SELECTED TEXT:
Re: [DISCUSS] KIP-631: The Quorum-based Kafka Controller

Ron Dagostino Sun, 25 Oct 2020 03:05:03 -0700

Hi Colin and Jun.

Regarding these issues:

83.1 It seems that the broker can transition from FENCED to RUNNING
without registering for a new broker epoch. I am not sure how this
works. Once the controller fences a broker, there is no need for the
controller to keep the boker epoch around. So, if the fenced broker's
heartbeat request with the existing broker epoch will be rejected,
leading the broker back to the FENCED state again.; 104.
REGISTERING(1) : It says "Otherwise, the broker moves into the FENCED
state.". It seems this should be RUNNING?

When would/could a broker re-register -- i.e. send
BrokerRegistrationRequest again once it receives a
BrokerRegistrationResponse containing no error and its broker epoch?
The text states that "Once the period has elapsed, if the broker has
not renewed its registration via a heartbeat, it must re-register."
But the broker state machine only mentions any type of
registration-related event in the REGISTERING state ("While in this
state, the broker tries to register with the active controller");
there is no other broker state in the text that mentions the
possibility of re-registering, and the broker state machine has no
transition back to the REGISTERING state.

Also, the text now states that there are "three broker registration
states: unregistered, registered but fenced, and registered and
active." It would be good to map these onto the formal broker state
machine so we know which "registration states" a broker can be in for
each state within its broker state machine.  It is not clear if there
is a way for a broker to go backwards into the "unregistered" broker
registration state.  I suspect it can only flip-flop between
registered but fenced/registered and active as the broker flip-flops
between ACTIVE and FENCED, and this would imply that a broker is never
strictly required to re-register -- though the option isn't precluded.

Does a broker JVM keep it's assigned broker epoch throughout the life
of the JVM?  The BrokerRegistrationRequest includes a place for the
broker to specify its current broker epoch, but that would only be
useful if the broker is re-registering.  If a broker were to
re-register, the data in the request might seem to imply that it could
do so to specify dynamic changes to its features or endpoints, but
those dynamic changes happen centrally, so that doesn't seem to be a
valid reason to re-register.  So I do not yet see a reason for
re-registering despite the text "if the broker has not renewed its
registration via a heartbeat, it must re-register."

It feels to me that a broker would keep its epoch throughout the life
of its JVM and it would never re-register, and the controller would
remember/maintain the broker epoch when it fences a broker; the broker
would continue to try sending heartbeat requests while it is fenced,
and it would continue to do so until the process is killed via an
external signal.  If the controller eventually does respond with the
broker's next state then that next state will either be ACTIVE
(meaning communication has been restored; the return broker epoch will
be the same one that the broker JVM has had throughout its lifetime
and that it provided in the heartbeat request); or the next state will
be PENDING_CONTROLLED_SHUTDOWN if some other JVM process has since
started with the same broker ID.

EXERCISE GOAL:
Use the message on KIP-631 to answer these short questions.
(a) On what date was the message sent?
(b) Which three broker registration states does the text now list, according to the message?
(c) What will the broker's next state be if some other JVM process has since started with the same broker ID?

INFORMATION:
Computed values

WHfK2O6 (Fm-3m); LAK (remark: doubtful); direction-averaged hole mass mh (harmonic mean): 1.580 m_e
Ga7P4As3 (R3m); EV93; direction-averaged hole mass mh (harmonic mean): 0.207 m_e
In2GeCl2Br2 (Immm); DFT (LDA) (remark: doubtful); direction-averaged hole mass mh (harmonic mean): 0.687 m_e
In2Al4P3Sb3 (P3m1); rMGGAC; direction-averaged hole mass mh (harmonic mean): 0.327 m_e
CdAu2SiSe2Te2 (Fmm2); MGGAC (remark: doubtful); direction-averaged hole mass mh (harmonic mean): 0.206 m_e
ordered K2S0.5Se0.5 (R-3m); DFT-PBEsol (remark: doubtful); direction-averaged hole mass mh (harmonic mean): 2.962 m_e
MgCa4Te5 (Immm); DFT (r2SCAN); direction-averaged hole mass mh (harmonic mean): 0.355 m_e; maximum zone-centre phonon frequency ω_max of the modelled cell: 214.3 cm^-1
ordered Mg0.25Zn0.75Se (Pmm2); DFT-PBEsol; direction-averaged hole mass mh (harmonic mean): 0.277 m_e; G_VRH: 23.89 GPa; E_VRH: 63.27 GPa; ν_VRH: 0.324; longitudinal wave speed cL in a polycrystal: 4.380 km s⁻¹
Zr3Mg2SrN6 (C2/m); DFT-PBEsol; direction-averaged hole mass mh (harmonic mean): 0.435 m_e; G_VRH: 112.5 GPa; E_VRH: 277.5 GPa; maximum zone-centre phonon frequency ω_max of the modelled cell: 631.6 cm^-1; formation energy referenced to the R-3m phases of SrZrN2 and MgZrN2: 84.06 meV atom⁻¹; ν_VRH: 0.234
AlHg2KS4 (I222); EV93; direction-averaged hole mass mh (harmonic mean): 1.658 m_e
AlGaBSb3 (Imm2); MN15-L (remark: doubtful: the gap is so narrow that the bands may be inverted); direction-averaged hole mass mh (harmonic mean): 0.157 m_e
OsSrNa2O6 (Fm-3m); DFT-PBEsol (remark: doubtful); direction-averaged hole mass mh (harmonic mean): 2.845 m_e
ordered Cd0.25Hg0.5Zn0.25Te (Pm); DFT (r2SCAN); direction-averaged hole mass mh (harmonic mean): 0.107 m_e; maximum zone-centre phonon frequency ω_max of the modelled cell: 168.3 cm^-1; formation energy referenced to the Pm phases of Cd3ZnTe4 and Hg3ZnTe4: 1.549 meV atom⁻¹
SnIrZrLi (F-43m); TM; direction-averaged hole mass mh (harmonic mean): 0.666 m_e
ordered MgHf0.5Ti0.5N2 (P2/m); N12; direction-averaged hole mass mh (harmonic mean): 0.442 m_e; G_VRH: 152.4 GPa; E_VRH: 367.0 GPa; ν_VRH: 0.204; longitudinal wave speed cL in a polycrystal: 7.787 km s⁻¹; vt (polycrystal): 4.749 km s⁻¹
magnesium tungsten oxide (Cmcm); DFT (r2SCAN); direction-averaged hole mass mh (harmonic mean): 1.416 m_e; G_VRH: 44.99 GPa; E_VRH: 109.9 GPa; ν_VRH: 0.222; longitudinal wave speed cL in a polycrystal: 4.693 km s⁻¹
TaCa2CsO5 (Immm); r2SCAN+D3(BJ)-ATM (remark: doubtful); direction-averaged hole mass mh (harmonic mean): 1.826 m_e
calcium indium sulfide (Cccm); DFT (r2SCAN) (remark: doubtful); direction-averaged hole mass mh (harmonic mean): 0.749 m_e
ordered Al0.5Ga1.5Se3 (P1); rSCAN (remark: doubtful); direction-averaged hole mass mh (harmonic mean): 0.618 m_e
CdCu2SiSe2Te2 (C2); DFT (r2SCAN); direction-averaged hole mass mh (harmonic mean): 0.227 m_e
Cd2BaK2O4 (C2/m); DFT (r2SCAN) (remark: doubtful); direction-averaged hole mass mh (harmonic mean): 2.432 m_e
Ca2Ba2As2O (I4/mmm); r2SCAN-L; direction-averaged hole mass mh (harmonic mean): 0.309 m_e
Fr3TeS (P-6); DFT-PBEsol; direction-averaged hole mass mh (harmonic mean): 1.111 m_e; G_VRH: 6.13 GPa; E_VRH: 16.02 GPa; stiffness matrix element C11: 21.09 GPa; stiffness matrix element C12: 10.53 GPa; stiffness matrix element C13: 10.49 GPa
Ga2Al2GeO8 (C2/m); r2SCAN+D3(BJ)-ATM; direction-averaged hole mass mh (harmonic mean): 3.683 m_e
In3GaAl2Sb6 (Pmm2); DFT (r2SCAN); direction-averaged hole mass mh (harmonic mean): 0.092 m_e; G_VRH: 27.23 GPa; E_VRH: 68.88 GPa; ν_VRH: 0.265; Vickers hardness predicted by an empirical model: 4.111 GPa
ordered Mg0.5HgZn0.5BeS3 (Cm); DFT (r2SCAN); direction-averaged hole mass mh (harmonic mean): 0.606 m_e; maximum zone-centre phonon frequency ω_max of the modelled cell: 567.7 cm^-1; formation energy referenced to the Cm phases of MgHg2Zn3S6 and MgHg2Be3S6: 3.000 meV atom⁻¹
ZnNaCl3 (R-3); HISS (remark: doubtful); direction-averaged hole mass mh (harmonic mean): 1.561 m_e
TlHHfF6 (P1); DFT-PBEsol (remark: doubtful); direction-averaged hole mass mh (harmonic mean): 3.724 m_e
ordered Cs0.5Rb0.5LiS (P4mm); r2SCAN+D3(BJ)-ATM; direction-averaged hole mass mh (harmonic mean): 1.164 m_e
ordered InP0.4As0.6 (I-4m2); MGGAC; direction-averaged hole mass mh (harmonic mean): 0.189 m_e
ordered Cd0.75Mg0.25S0.75Te0.25 (P3m1); DFT (r2SCAN); direction-averaged hole mass mh (harmonic mean): 0.339 m_e
TiGeO4 (I-4m2); PBEsol+SOC; direction-averaged hole mass mh (harmonic mean): 1.830 m_e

SOLUTION BELOW:
(a) Sunday, October 25, 2020
(b) Unregistered, registered but fenced, and registered and active
(c) PENDING_CONTROLLED_SHUTDOWN